╭─ EXCERPT
Wednesday, March 27, 2013

Steve Braunias and sensible sentencing

I don’t usually run press releases but this one deserves it:
Wintec Announces New Zealand’s Richest Writing Prize
Wintec in Hamilton is pleased to announce a new and unique writing prize – an award for the highest-paid sentence in New Zealand. Steve Braunias, editor in residence at Wintec’s School of Media Arts, will award $500 to the student who has written the best sentence during the year.
The award will be held annually, and is eligible for all third-year degree students and diploma students of journalism at Wintec. The $500 prize makes it New Zealand’s richest-ever award for a single sentence of writing.
Mr Braunias says he hopes the award will encourage quality writing among the Wintec students. “Every story anyone ever writes is made up of sentences,” he says. “A good sentence really jumps out, and can give the reader a powerful jolt, or move them, make them laugh, make them think, or change the entire direction of their life, possibly.
“It might contain information. It might be illuminating. It might be a beautifully composed piece of language, each word strung up like lanterns. It might be short.
“I will be on the look-out, and have my cheque book ready to award the student who may not be the greatest reporter, or the best interviewer, but who has, for one moment, been inspired to write a line worth $500.”
I have written hundreds of words for the books page of one national Sunday newspaper and not been paid. I have written a book for one celebrated indie publisher and not been paid (this is why I like the multinationals: they pay, and pay fast). So $500 for a sentence, which might consist of only a few words, looks good. This is better than the NZ Post awards, better than the Man Booker, better even than a Creative NZ grant. (Flashback: one lunchtime in the late 70s I performed a half-hour “gig” in the Quad at Auckland University and earned $100. I can’t instantly convert that to 2013 dollars (i.e. can’t be bothered) but it was a massive sum at the time, probably equivalent to the charge-out rate for a senior partner in a law firm. So I figured I had done the right thing by dropping out of law school.


The report of this new award in Wintec’s Waikato Independent was illustrated by a an uncredited photo (above) of Steve Braunias with Winston Peters at a Wintec Press Club luncheon last May. I attended it and described Peter’s performance as guest speaker here. The photo was taken after lunch: I don’t recall a soup fight but from the state of Steve’s shirt there must have been one at some point.

1 comment:

Kate said...
╰─
» HOW TO COMPLETE THIS TASK: According to the blog post about Wintec's writing prize, how much money will Steve Braunias award to the student who has written the best sentence during the year?
╭─ RECORD EXTRACTS
Calculated properties

r2SCAN run on AuCu3Y2 (Imm2, #44) finished: plasma frequency = 4.03 eV, rms Fermi velocity = 4.96 ×10⁵ m/s, resistivity times mean free path = 15.9 ×10⁻¹⁶ Ω m², lowest plasma frequency = 3.42 eV, highest plasma frequency = 4.38 eV, resistivity times mean free path along best axis = 14.2 ×10⁻¹⁶ Ω m²
r2SCAN run on NTi2VZn (P4/mmm, #123) finished: plasma frequency = 1.14 eV, rms Fermi velocity = 1.64 ×10⁵ m/s, resistivity times mean free path = 65.7 ×10⁻¹⁶ Ω m², lowest plasma frequency = 1.11 eV, highest plasma frequency = 1.21 eV, resistivity times mean free path along best axis = 56.7 ×10⁻¹⁶ Ω m²
r²SCAN+rVV10 run on Ca4ScSe5 (I4/mmm, #139) finished: plasma frequency = 2.20 eV, rms Fermi velocity = 4.57 ×10⁵ m/s, resistivity times mean free path = 48.4 ×10⁻¹⁶ Ω m², lowest plasma frequency = 0.78 eV, highest plasma frequency = 2.63 eV, resistivity times mean free path along best axis = 34.2 ×10⁻¹⁶ Ω m²
r2SCAN run on BaCrN3 (P21/m, #11) finished: plasma frequency = 1.23 eV, rms Fermi velocity = 2.80 ×10⁵ m/s, resistivity times mean free path = 97.4 ×10⁻¹⁶ Ω m², lowest plasma frequency = 0.81 eV, highest plasma frequency = 1.61 eV, resistivity times mean free path along best axis = 60.0 ×10⁻¹⁶ Ω m²
r2SCAN run on Ag5GaPd6 (Immm, #71) finished: plasma frequency = 5.36 eV, rms Fermi velocity = 8.73 ×10⁵ m/s, resistivity times mean free path = 15.6 ×10⁻¹⁶ Ω m², lowest plasma frequency = 5.18 eV, highest plasma frequency = 5.52 eV, resistivity times mean free path along best axis = 13.9 ×10⁻¹⁶ Ω m²
r2SCAN run on Mg4Pd5Sn (P4/mmm, #123) finished: plasma frequency = 6.35 eV, rms Fermi velocity = 8.38 ×10⁵ m/s, resistivity times mean free path = 10.6 ×10⁻¹⁶ Ω m², lowest plasma frequency = 5.87 eV, highest plasma frequency = 6.58 eV, resistivity times mean free path along best axis = 9.62 ×10⁻¹⁶ Ω m²
r2SCAN run on Al9MgNi2 (I41/amd, #141) finished: plasma frequency = 3.77 eV, rms Fermi velocity = 6.05 ×10⁵ m/s, resistivity times mean free path = 22.2 ×10⁻¹⁶ Ω m², lowest plasma frequency = 3.64 eV, highest plasma frequency = 3.83 eV, resistivity times mean free path along best axis = 21.6 ×10⁻¹⁶ Ω m²
r2SCAN run on SrRh2Sb2 (C2/m) finished: plasma frequency = 3.74 eV, rms Fermi velocity = 5.77 ×10⁵ m/s, resistivity times mean free path = 21.3 ×10⁻¹⁶ Ω m², lowest plasma frequency = 3.21 eV, highest plasma frequency = 4.11 eV, resistivity times mean free path along best axis = 19.0 ×10⁻¹⁶ Ω m²
r2SCAN run on Al4Cu2Zr (P21/m, #11) finished: plasma frequency = 2.71 eV, rms Fermi velocity = 5.25 ×10⁵ m/s, resistivity times mean free path = 37.4 ×10⁻¹⁶ Ω m², lowest plasma frequency = 2.43 eV, highest plasma frequency = 3.09 eV, resistivity times mean free path along best axis = 30.8 ×10⁻¹⁶ Ω m²
r2SCAN run on GeLaSn (Cmcm, #63) finished: plasma frequency = 4.01 eV, rms Fermi velocity = 6.03 ×10⁵ m/s, resistivity times mean free path = 20.7 ×10⁻¹⁶ Ω m², lowest plasma frequency = 1.42 eV, highest plasma frequency = 5.34 eV, resistivity times mean free path along best axis = 12.0 ×10⁻¹⁶ Ω m²
r2SCAN run on Cu8LaMg3 (R3m, #160) finished: plasma frequency = 3.68 eV, rms Fermi velocity = 3.58 ×10⁵ m/s, resistivity times mean free path = 14.8 ×10⁻¹⁶ Ω m², lowest plasma frequency = 3.14 eV, highest plasma frequency = 4.58 eV, resistivity times mean free path along best axis = 9.84 ×10⁻¹⁶ Ω m²
r2SCAN run on CaGeRh2Si (I4mm, #107) finished: plasma frequency = 4.52 eV, rms Fermi velocity = 7.03 ×10⁵ m/s, resistivity times mean free path = 17.5 ×10⁻¹⁶ Ω m², lowest plasma frequency = 4.02 eV, highest plasma frequency = 5.37 eV, resistivity times mean free path along best axis = 13.9 ×10⁻¹⁶ Ω m²
r²SCAN+rVV10 run on simple cubic Bi (Pm-3m) finished: plasma frequency = 11.85 eV, rms Fermi velocity = 18.6 ×10⁵ m/s, resistivity times mean free path = 6.63 ×10⁻¹⁶ Ω m²
r²SCAN+rVV10 run on Te6V2W (C2/m, #12) finished: plasma frequency = 0.64 eV, rms Fermi velocity = 1.89 ×10⁵ m/s, resistivity times mean free path = 242 ×10⁻¹⁶ Ω m², lowest plasma frequency = 0.34 eV, highest plasma frequency = 0.77 eV, resistivity times mean free path along best axis = 174 ×10⁻¹⁶ Ω m²
r2SCAN run on GaMgZr (I4/mmm, #139) finished: plasma frequency = 3.98 eV, rms Fermi velocity = 5.74 ×10⁵ m/s, resistivity times mean free path = 18.2 ×10⁻¹⁶ Ω m², lowest plasma frequency = 2.36 eV, highest plasma frequency = 4.58 eV, resistivity times mean free path along best axis = 13.8 ×10⁻¹⁶ Ω m²
r2SCAN run on B3Ca8N8 (C2/m, #12) finished: plasma frequency = 0.78 eV, rms Fermi velocity = 1.90 ×10⁵ m/s, resistivity times mean free path = 219 ×10⁻¹⁶ Ω m², lowest plasma frequency = 0.68 eV, highest plasma frequency = 0.88 eV, resistivity times mean free path along best axis = 143 ×10⁻¹⁶ Ω m²
r²SCAN+U run on Ba2NiO6Os (P-3m1, #164) finished: plasma frequency = 0.75 eV, rms Fermi velocity = 0.75 ×10⁵ m/s, resistivity times mean free path = 80.3 ×10⁻¹⁶ Ω m², lowest plasma frequency = 0.12 eV, highest plasma frequency = 0.92 eV, resistivity times mean free path along best axis = 54.4 ×10⁻¹⁶ Ω m²
r2SCAN run on Al7Au2Ba3 (R-3m, #166) finished: plasma frequency = 4.28 eV, rms Fermi velocity = 5.95 ×10⁵ m/s, resistivity times mean free path = 16.9 ×10⁻¹⁶ Ω m², lowest plasma frequency = 4.19 eV, highest plasma frequency = 4.33 eV, resistivity times mean free path along best axis = 16.8 ×10⁻¹⁶ Ω m²
r²SCAN+rVV10 run on Ag3Br2Cl2 (P-1) finished: plasma frequency = 2.22 eV, rms Fermi velocity = 4.04 ×10⁵ m/s, resistivity times mean free path = 40.5 ×10⁻¹⁶ Ω m², lowest plasma frequency = 0.33 eV, highest plasma frequency = 3.65 eV, resistivity times mean free path along best axis = 14.9 ×10⁻¹⁶ Ω m²
r2SCAN run on V (Fd-3m, #227) finished: plasma frequency = 3.00 eV, rms Fermi velocity = 1.61 ×10⁵ m/s, resistivity times mean free path = 12.0 ×10⁻¹⁶ Ω m²; vs experimental value: V (Im-3m): plasma energy = 5.29 eV (from infrared Drude fit, optical)
r2SCAN run on Ba4Pd4Si3 (C2/c, #15) finished: plasma frequency = 2.03 eV, rms Fermi velocity = 3.34 ×10⁵ m/s, resistivity times mean free path = 42.3 ×10⁻¹⁶ Ω m², lowest plasma frequency = 1.59 eV, highest plasma frequency = 2.46 eV, resistivity times mean free path along best axis = 31.0 ×10⁻¹⁶ Ω m²
r2SCAN run on Ca2AuSn2 (C2/m) finished: plasma frequency = 3.26 eV, rms Fermi velocity = 6.15 ×10⁵ m/s, resistivity times mean free path = 29.5 ×10⁻¹⁶ Ω m², lowest plasma frequency = 2.51 eV, highest plasma frequency = 3.99 eV, resistivity times mean free path along best axis = 20.1 ×10⁻¹⁶ Ω m²
r2SCAN run on Au4Cu2Zn (I4/mmm, #139) finished: plasma frequency = 6.51 eV, rms Fermi velocity = 10.2 ×10⁵ m/s, resistivity times mean free path = 12.9 ×10⁻¹⁶ Ω m², lowest plasma frequency = 5.82 eV, highest plasma frequency = 6.83 eV, resistivity times mean free path along best axis = 11.9 ×10⁻¹⁶ Ω m²
r2SCAN run on Al3Mg4 (P63/m, #176) finished: plasma frequency = 6.71 eV, rms Fermi velocity = 8.71 ×10⁵ m/s, resistivity times mean free path = 10.4 ×10⁻¹⁶ Ω m², lowest plasma frequency = 6.65 eV, highest plasma frequency = 6.83 eV, resistivity times mean free path along best axis = 9.74 ×10⁻¹⁶ Ω m²
r2SCAN run on Bi2GaGe2Pt7 (I4/mmm, #139) finished: plasma frequency = 4.56 eV, rms Fermi velocity = 5.58 ×10⁵ m/s, resistivity times mean free path = 14.9 ×10⁻¹⁶ Ω m², lowest plasma frequency = 2.92 eV, highest plasma frequency = 5.18 eV, resistivity times mean free path along best axis = 11.9 ×10⁻¹⁶ Ω m²
r2SCAN run on ScPdSn (P-62m) finished: plasma frequency = 3.53 eV, rms Fermi velocity = 3.99 ×10⁵ m/s, resistivity times mean free path = 16.7 ×10⁻¹⁶ Ω m², lowest plasma frequency = 2.86 eV, highest plasma frequency = 4.57 eV, resistivity times mean free path along best axis = 10.9 ×10⁻¹⁶ Ω m²
r2SCAN run on Co7Mg4Sb6 (Im-3m, #229) finished: plasma frequency = 1.62 eV, rms Fermi velocity = 2.60 ×10⁵ m/s, resistivity times mean free path = 51.5 ×10⁻¹⁶ Ω m², spin polarisation of current = 12 %
r2SCAN run on Au2CaGe2 (I4/mmm, #139) finished: plasma frequency = 5.84 eV, rms Fermi velocity = 9.80 ×10⁵ m/s, resistivity times mean free path = 14.4 ×10⁻¹⁶ Ω m², lowest plasma frequency = 5.24 eV, highest plasma frequency = 6.87 eV, resistivity times mean free path along best axis = 10.9 ×10⁻¹⁶ Ω m²
r²SCAN+rVV10 run on BaBiPd3 (Imma, #74) finished: plasma frequency = 2.97 eV, rms Fermi velocity = 4.00 ×10⁵ m/s, resistivity times mean free path = 24.9 ×10⁻¹⁶ Ω m², lowest plasma frequency = 2.70 eV, highest plasma frequency = 3.14 eV, resistivity times mean free path along best axis = 23.8 ×10⁻¹⁶ Ω m²
r2SCAN run on AlBa2GePt6 (C2/m, #12) finished: plasma frequency = 2.77 eV, rms Fermi velocity = 4.27 ×10⁵ m/s, resistivity times mean free path = 31.6 ×10⁻¹⁶ Ω m², lowest plasma frequency = 1.94 eV, highest plasma frequency = 3.24 eV, resistivity times mean free path along best axis = 25.0 ×10⁻¹⁶ Ω m²
r2SCAN run on ScRhPdAl (F-43m) finished: plasma frequency = 5.58 eV, rms Fermi velocity = 5.67 ×10⁵ m/s, resistivity times mean free path = 9.41 ×10⁻¹⁶ Ω m²
r²SCAN+rVV10 run on MoTe2 (C2/m, #12) finished: plasma frequency = 1.11 eV, rms Fermi velocity = 2.31 ×10⁵ m/s, resistivity times mean free path = 103 ×10⁻¹⁶ Ω m², lowest plasma frequency = 0.62 eV, highest plasma frequency = 1.33 eV, resistivity times mean free path along best axis = 69.1 ×10⁻¹⁶ Ω m²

We ran transition-state theory on optB88-vdW//r2SCAN+rVV10 on HfCl4 adsorbed on a full inhibitor layer of methanethiol (bound by MeSH → CH3S* + ½ H2; 6.1 per nm²) on clean (111) facet of Cu (in-plane cell area 1.48 nm²) (remark: not checked against measurements; the inhibitors move aside, over an unknown barrier; with estimated vibrations) and found that its Arrhenius activation energy of molecular desorption at 250 °C is 0.83 eV, its lg(k_des/s⁻¹), molecular desorption, T = 150 °C is 6.9, its lg(k_des/s⁻¹), molecular desorption, T = 250 °C is 8.8 and its lg(k_des/s⁻¹), molecular desorption, T = 350 °C is 10.1.

When MoOCl4 adsorbed on a full inhibitor layer of ethanol (bound by EtOH + OH* → C2H5O* + H2O; 3.4 per nm²) on a-SiO2 (4.1 OH/nm²) (in-plane cell area 1.45 nm²) is calculated with transition-state theory on optB88-vdW//r2SCAN+rVV10 (remark: not checked against measurements; one patch of a glass that a learned potential made; the slab has a lower form; with estimated vibrations), the Arrhenius activation energy of molecular desorption at 400 °C is 0.71 eV, the lg(k_des/s⁻¹), molecular desorption, T = 250 °C is 9.7, the lg(k_des/s⁻¹), molecular desorption, T = 400 °C is 11.2 and the lg(k_des/s⁻¹), molecular desorption, T = 550 °C is 12.2.

We ran transition-state theory on rev-vdW-DF2//r2SCAN+rVV10 on tricarbonyl(trimethylenemethane)ruthenium adsorbed on Cu2O(100) with a bridging OH density of 5.6 nm⁻², as a model of the native oxide on Cu (in-plane cell area 1.43 nm²) (remark: not checked against measurements) and found that its Arrhenius activation energy of molecular desorption at 250 °C is 0.45 eV, its lg(k_des/s⁻¹), molecular desorption, T = 150 °C is 11.6 and its lg(k_des/s⁻¹), molecular desorption, T = 250 °C is 12.6.

We ran transition-state theory on optB88-vdW//r2SCAN+rVV10 on tetrakis(dimethylamido)molybdenum adsorbed on AlN(0001), with NH2 on three in four of the top Al atoms and NH3 on the rest (1.00 nm² cell) (remark: not checked against measurements; the polar slab has an unscreened field) and found that its Arrhenius activation energy of molecular desorption at 250 °C is 0.74 eV, its lg(k_des/s⁻¹), molecular desorption, T = 150 °C is 8.5, its lg(k_des/s⁻¹), molecular desorption, T = 250 °C is 10.3, its lg(k_des/s⁻¹), molecular desorption, T = 350 °C is 11.4 and its lg(k_des/s⁻¹), molecular desorption, T = 450 °C is 12.2.

When tetrakis(dimethylamido)hafnium adsorbed on a full inhibitor layer of HCOOH (bound by HCOOH → CHO2* + ½ H2; 7.4 per nm²), less one molecule per cell, on clean (110) facet of W (in-plane cell area 1.48 nm²) is calculated with transition-state theory on optB88-vdW//r2SCAN+rVV10 (remark: not checked against measurements; a better pose may have been missed; with estimated vibrations), the Arrhenius activation energy of molecular desorption at 250 °C is 0.94 eV, the lg(k_des/s⁻¹), molecular desorption, T = 150 °C is 7.9, the lg(k_des/s⁻¹), molecular desorption, T = 250 °C is 10.0 and the lg(k_des/s⁻¹), molecular desorption, T = 350 °C is 11.5.

When bis(ethylbenzene)molybdenum adsorbed on a full inhibitor layer of 3-hexyne (bound by hexyne → C6H9* + ½ H2; 3.3 per nm²) on clean (110) facet of Mo (in-plane cell area 1.54 nm²) is calculated with transition-state theory on r2SCAN+rVV10 (remark: not checked against measurements; a structure isn't fully relaxed; with estimated vibrations), the Arrhenius activation energy of molecular desorption at 250 °C is 0.73 eV, the log10 of the prefactor of molecular desorption in s⁻¹ at 250 °C is 18.4, the lg(k_des/s⁻¹), molecular desorption, T = 150 °C is 9.7, the lg(k_des/s⁻¹), molecular desorption, T = 250 °C is 11.4 and the lg(k_des/s⁻¹), molecular desorption, T = 350 °C is 12.5.

We ran transition-state theory on ωB97M-V//r2SCAN+rVV10 on HfCl4 adsorbed on a full inhibitor layer of butylphosphonic acid (bound by BuPO3H2 + OH* → PC4H10O3* + H2O; 4.7 per nm²), less one molecule per cell, on a-Ta2O5 (4.7 OH/nm²) (in-plane cell area 1.27 nm²) (remark: not checked against measurements; one patch of a glass that a learned potential made; the reference layer relaxed to a lower form; the slab has a lower form; with estimated vibrations) and found that its Arrhenius activation energy of molecular desorption at 250 °C is 1.90 eV, its lg(k_des/s⁻¹), molecular desorption, T = 150 °C is -5.2, its lg(k_des/s⁻¹), molecular desorption, T = 250 °C is -0.8 and its lg(k_des/s⁻¹), molecular desorption, T = 350 °C is 2.1.

We ran transition-state theory on ωB97M-V//r2SCAN+rVV10 on tricarbonyl(trimethylenemethane)ruthenium adsorbed on a full inhibitor layer of acetylacetone (enol) (bound by Hacac + OH* → C5H7O2* + H2O; 3.0 per nm²), less one molecule per cell, on m-ZrO2(-111) hydroxylated with 4.5 bridging OH nm⁻² (in-plane cell area 1.33 nm²) (remark: not checked against measurements; the reference layer relaxed to a lower form; with estimated vibrations) and found that its Arrhenius activation energy of molecular desorption at 250 °C is 0.57 eV, its lg(k_des/s⁻¹), molecular desorption, T = 150 °C is 10.8, its lg(k_des/s⁻¹), molecular desorption, T = 250 °C is 12.1 and its lg(k_des/s⁻¹), molecular desorption, T = 350 °C is 13.0.

When N,N-dimethylaniline adsorbed on a-Al2O3 (7.2 OH/nm²) (in-plane cell area 1.11 nm²) is calculated with transition-state theory on r2SCAN+rVV10 (remark: not checked against measurements; one patch of a glass that a learned potential made; the slab has a lower form), the Arrhenius activation energy of molecular desorption at 250 °C is 1.26 eV, the log10 of the prefactor of molecular desorption in s⁻¹ at 250 °C is 19.3, the lg(k_des/s⁻¹), molecular desorption, T = 150 °C is 4.3, the lg(k_des/s⁻¹), molecular desorption, T = 250 °C is 7.2, the lg(k_des/s⁻¹), molecular desorption, T = 350 °C is 9.1 and the lg(k_des/s⁻¹), molecular desorption, T = 450 °C is 10.5.

When bis(ethylcyclopentadienyl)ruthenium adsorbed on a full inhibitor layer of benzoic acid (bound by PhCOOH + NH2* → C7H5O2* + NH3; 4.3 per nm²) on amorphous Si3N4, surface groups: 4.3 NH2/nm² + 4.3 NH/nm² (in-plane cell area 1.16 nm²) is calculated with transition-state theory on r2SCAN+rVV10 (remark: not checked against measurements; one patch of a glass that a learned potential made; the slab has a lower form; with estimated vibrations), the Arrhenius activation energy of molecular desorption at 250 °C is 0.59 eV, the log10 of the prefactor of molecular desorption in s⁻¹ at 250 °C is 18.2, the lg(k_des/s⁻¹), molecular desorption, T = 150 °C is 11.2 and the lg(k_des/s⁻¹), molecular desorption, T = 250 °C is 12.6.

When bis(ethylcyclopentadienyl)ruthenium adsorbed on a full inhibitor layer of benzotriazole (bound by benzotriazole → C6H4N3* + ½ H2; 5.0 per nm²), less one molecule per cell, on bare TiN(100) surface (in-plane cell area 1.78 nm²) is calculated with transition-state theory on optB88-vdW//r2SCAN+rVV10 (remark: not checked against measurements; with estimated vibrations), the Arrhenius activation energy of molecular desorption at 250 °C is 0.71 eV, the lg(k_des/s⁻¹), molecular desorption, T = 150 °C is 9.7, the lg(k_des/s⁻¹), molecular desorption, T = 250 °C is 11.4 and the lg(k_des/s⁻¹), molecular desorption, T = 350 °C is 12.5.

When MoCl5 adsorbed on a full inhibitor layer of butylphosphonic acid (bound by BuPO3H2 → PC4H10O3* + H*; 3.8 per nm²), less one molecule per cell, on bare C54-phase TiSi2(001) (in-plane cell area 1.57 nm²) is calculated with transition-state theory on rev-vdW-DF2//r2SCAN+rVV10 (remark: not checked against measurements; the adsorbed precursor is ionized, so this holds only at about one per cell; the slab has a lower form; with estimated vibrations), the Arrhenius activation energy of molecular desorption at 400 °C is 1.57 eV, the lg(k_des/s⁻¹), molecular desorption, T = 250 °C is 1.7, the lg(k_des/s⁻¹), molecular desorption, T = 400 °C is 5.1 and the lg(k_des/s⁻¹), molecular desorption, T = 550 °C is 7.2.

When (cyclopentadienyl)tris(dimethylamido)hafnium adsorbed on a full inhibitor layer of benzenethiol (bound by PhSH + OH* → C6H5S* + H2O; 4.2 per nm²), less one molecule per cell, on a-HfO2 (6.7 OH/nm²) (in-plane cell area 1.19 nm²) is calculated with transition-state theory on r2SCAN+rVV10 (remark: not checked against measurements; one patch of a glass that a learned potential made; with estimated vibrations), the Arrhenius activation energy of molecular desorption at 250 °C is 0.79 eV, the log10 of the prefactor of molecular desorption in s⁻¹ at 250 °C is 19.1, the lg(k_des/s⁻¹), molecular desorption, T = 150 °C is 9.7, the lg(k_des/s⁻¹), molecular desorption, T = 250 °C is 11.5 and the lg(k_des/s⁻¹), molecular desorption, T = 350 °C is 12.7.

When ethanol adsorbed on amorphous WO3 with 4.1 OH/nm² (model of the native oxide on W) (in-plane cell area 1.46 nm²) is calculated with transition-state theory on rev-vdW-DF2//r2SCAN+rVV10 (remark: not checked against measurements; one patch of a glass that a learned potential made), the Arrhenius activation energy of molecular desorption at 250 °C is 0.78 eV, the lg(k_des/s⁻¹), molecular desorption, T = 150 °C is 8.6, the lg(k_des/s⁻¹), molecular desorption, T = 250 °C is 10.4, the lg(k_des/s⁻¹), molecular desorption, T = 350 °C is 11.6 and the lg(k_des/s⁻¹), molecular desorption, T = 450 °C is 12.4.

When MoCl5 adsorbed on a full inhibitor layer of acetylacetone (enol) (bound by Hacac → C5H7O2* + ½ H2; 2.7 per nm²) on clean (0001) facet of Co (in-plane cell area 1.47 nm²) is calculated with transition-state theory on r2SCAN+rVV10 (remark: not checked against measurements; each molecule is taken to wait as the bound ion; the adsorbed precursor is ionized, so this holds only at about one per cell; the inhibitors move aside, over an unknown barrier; with estimated vibrations), the Arrhenius activation energy of molecular desorption at 400 °C is 1.94 eV, the log10 of the prefactor of molecular desorption in s⁻¹ at 400 °C is 16.8, the lg(k_des/s⁻¹), molecular desorption, T = 250 °C is -1.9, the lg(k_des/s⁻¹), molecular desorption, T = 400 °C is 2.3 and the lg(k_des/s⁻¹), molecular desorption, T = 550 °C is 4.9.

We ran transition-state theory on optB88-vdW//r2SCAN+rVV10 on tetrakis(dimethylamido)molybdenum adsorbed on clean (0001) facet of Ru (in-plane cell area 1.01 nm²) (remark: not checked against measurements; crowded by its periodic images) and found that its Arrhenius activation energy of molecular desorption at 250 °C is 3.62 eV, its lg(k_des/s⁻¹), molecular desorption, T = 150 °C is -20.2, its lg(k_des/s⁻¹), molecular desorption, T = 250 °C is -12.0, its lg(k_des/s⁻¹), molecular desorption, T = 350 °C is -6.4 and its lg(k_des/s⁻¹), molecular desorption, T = 450 °C is -2.4.

When MoCl5 adsorbed on a full inhibitor layer of trimethoxy(propyl)silane (bound by Si(nPr)(OMe)3 + H* → SiC5H13O2* + CH4O; 2.0 per nm²) on amorphous TiO2 with 4.1 OH per nm² (1.46 nm² cell) is calculated with transition-state theory on rev-vdW-DF2//r2SCAN+rVV10 (remark: not checked against measurements; one patch of a glass that a learned potential made; with estimated vibrations), the Arrhenius activation energy of molecular desorption at 400 °C is 0.54 eV, the lg(k_des/s⁻¹), molecular desorption, T = 250 °C is 11.3, the lg(k_des/s⁻¹), molecular desorption, T = 400 °C is 12.5 and the lg(k_des/s⁻¹), molecular desorption, T = 550 °C is 13.2.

4H-GaSe, free-standing 2D crystal, 2 layers
functional: rev-vdW-DF2
calculated smallest direct gap: 1.405 eV
experiment: GaSe (P63mc): band gap = 2.3 eV (film, 3 layers, 77 K, scanning tunnelling spectroscopy)

Ge3Si3N8 (Imm2, #44), Al_Si (6-fold site), 1 in 6
functional: PET-OMat-S+D3(BJ) (machine-learned potential)
substitution energy: 0.92 eV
╰─
» TASK OUTPUT: He will award $500.